My experience and research shows that most investors seek certainty and shun uncertainty.

They buy stocks when there's certainty and optimism in the stock markets.

And whenever the markets go through phases of uncertainty and pessimism, they shun stocks.

In fact, I have very solid proof to validate my thesis.

Look at this chart carefully...

It shows the net annual investments by mutual funds in equities from 2000-01 to 2017-18.

(There are many gems of insights inside this chart. And I'll take them up in my future writings. But I'll stick with the subject at hand today and focus on the buying and selling behaviour of retail investors.)

As you may be aware, the buying and selling behaviour of mutual funds is a good proxy for the investing activity of retail investors.

So let me take you on journey about how retail investors have invested since the turn of the millennium.

Starting with the dotcom bubble and the subsequent bust...

The internet bubble peaked around early 2000. The BSE Sensex hit a high of 5,933 on 11 February 2000. And then the market started tumbling lower.

By 21 September 2001, the Sensex had shed 56% from its all-time high.

And like always, mid-cap and small-cap stocks were hammered mercilessly.

The days of euphoria and certainty had ended. And the markets were going through the dark tunnel of negativity and uncertainty.

You can clearly see in the chart how mutual funds remained net sellers during the most lucrative 'uncertainty' buying window. From FY01 to FY05, mutual funds were net sellers of equities worth Rs 69 billion.

But just when 'uncertainty' started receding and investors saw a 'certainty-filled' bull market, they started pouring in the money.
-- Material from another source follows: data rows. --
Calculated properties

Sr2CuO3 in Immm, H substituting for O (next to 1 Cu), 1 in 15
functional: DFT-r2SCAN
energy of substitution: 3.65 eV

According to r²SCAN0, ordered Mg<sub>0.125</sub>Hg<sub>0.125</sub>Zn<sub>0.75</sub>S<sub>0.5</sub>Te<sub>0.5</sub> in Pm (remark: doubtful: it includes the strain energy of another functional's geometry) has an energy of mixing from MgZn3S2Te2 and HgZn3S2Te2 in the R3m structure of -1.850 meV/atom.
Calculated properties

Compound, Symmetry, Method, Formation enthalpy [eV atom⁻¹]
Li2O6SbTa, R-3, r²SCAN, -2.38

Simulation summary

At the DFT (PBEsol) level, the (110) face of Tl2Se5 (No. 12) (d_slab = 12.3 Å) (remark: doubtful: this method may have relaxed the cell to another structure than the given one) shows a calculated energy gap of 0.50 eV.

At the rVV10 level, a nanosheet of Tl2HfSe3 (No. 11) (2L) shows a calculated energy gap of 0.68 eV.

At the MS0 level, the (001) surface of SrIr4In6 (I-42m) (10.0 Å film) shows a calculated energy gap of 0.00 eV.

According to r2SCAN meta-GGA, the (010) surface of CaMg5Ag2 (Immm) (4.3 Å film) has a calculated energy gap of 0.00 eV.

Calculated properties

crystal, symmetry, system, theory, work function [eV]
trigonal BaYPd2Ga2(11-20) surface, "P-3m1, No. 164", 4.5 Å thick, r2SCAN+SOC, 3.3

DD-r2SCANH with spin-orbit coupling run on GaF3 (R-3, no. 148) finished: computed E_gap = 12.28 eV; vs observed: GaF3 (R-3c): band gap = 9.8 eV
r²SCAN run on fluorite-type CoH2 finished: ρ = 6.06 g/cm³, decomposition energy ΔE_d (compound minus competing phases) = 148 meV/atom, cohesive energy E_c = 2.98 eV atom⁻¹, density of states at the Fermi level = 0.35 per eV per atom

Computed values

BaSr2Ti3O9 (space group P-3m1), Sc substituting for Ti (site 2 of 2), 1 in 6
functional: r²SCAN+rVV10
substitution energy: 1.73 eV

Computed values

| Formula | Symmetry | Case | experiment | Method | Remark | Result |
|---|---|---|---|---|---|---|
| Janus SnSSe | - | - | - | SevenNet-l3i5+D3(BJ) (machine-learned potential) | - | lowest optical phonon at the zone centre (negative if imaginary) 119.1 cm⁻¹ |
| TiTaVC₂ (titanium tantalum vanadium carbide) | R3m | - | - | GGA-PBEsol | - | lattice constant a 3.032 Å; lattice constant c 21.38 Å; density 8.893 g/cm³; mean distance to the nearest neighbour 2.096 Å |
| hcp Ru | P6₃/mmc | at a pressure of 1.5 GPa | Ru (P63/mmc) at ambient pressure: volume = 13.57 Å³/atom (diffraction) | GGA-PBEsol | - | volume 13.2 Å³ per atom |
| TlBiS₂ (thallium bismuth sulfide) | R3̄m | - | band gap = 0.4 eV | HSE | - | calculated band gap 0.67 eV |
| intermetallic TaMo₃ | P4/mmm | lattice fixed to that of WMo₃ | - | GGA-PBEsol | doubtful | density of states within about 0.2 eV of the Fermi level 0.509 states/eV per atom |
| intermetallic IrCu | P6̄m2 | - | - | GGA-PBE | - | density of states within about 0.2 eV of the Fermi level 1.170 states/eV per atom; mean Fermi velocity 3.016 10⁵ m/s |
| rock-salt ZrN | - | uniaxial strain ε = +1.5% along [110] | - | vdW-DF2 | - | density of states within about 0.2 eV of the Fermi level 0.375 states/eV per atom; mean Fermi velocity 9.194 10⁵ m/s; energy relative to the unstrained cell 2.414 meV/atom; uniaxial stress, positive in tension 4.094 GPa |
| rock-salt YS | Fm-3m | - | - | GGA-PBEsol | doubtful | phonon-limited resistivity at 300 K 19.6 μΩ cm |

formula, space group, method, result
Sr3SeTe2, #164, PET-MAD-S 1.6 (machine-learned potential), elastic constant C44 30.90 GPa; ν_VRH 0.240; polycrystalline longitudinal elastic wave velocity vl 3.865 km s⁻¹; vt (polycrystal) 2.260 km s⁻¹; Debye temperature ΘD from the average sound velocity 227.8 K
Sn2Sc2Se5, P-3m1, rVV10, elastic constant C44 13.32 GPa; ν_VRH 0.299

For the four-year period from FY06 to FY09 - the period of expensive market valuations - net equity investments of mutual funds surged to Rs 417 billion.

This exuberant bull market peaked with the Sensex achieving a peak of 20,873 on 8 January 2008 (also my birthday 😊).

Then we dived into any very dark tunnel with the global financial crisis of 2008-09. By 9 March 2009, the Sensex was down 61% from its peak.

And just when hundreds of future multibaggers were available at a huge discount, retail investors were rushing to the exit doors.

From FY10 to FY14, mutual funds dumped Rs 755 billion worth of equities (net).

Just imagine...

When the stage for the next big bull run was being set, most retail investors were dumping equities.

Since 2014, we've been in another big bull run. And what has baffled me through this bull cycle is that investors felt more and more confident and certain as the markets kept getting more and more expensive. It's strange how people shop for stocks.

Over this four-year period from FY15 to FY18, mutual funds have pumped in an unprecedented Rs 2,879 billion into stocks.

I don't know how and when this period of bullishness and certainty will end.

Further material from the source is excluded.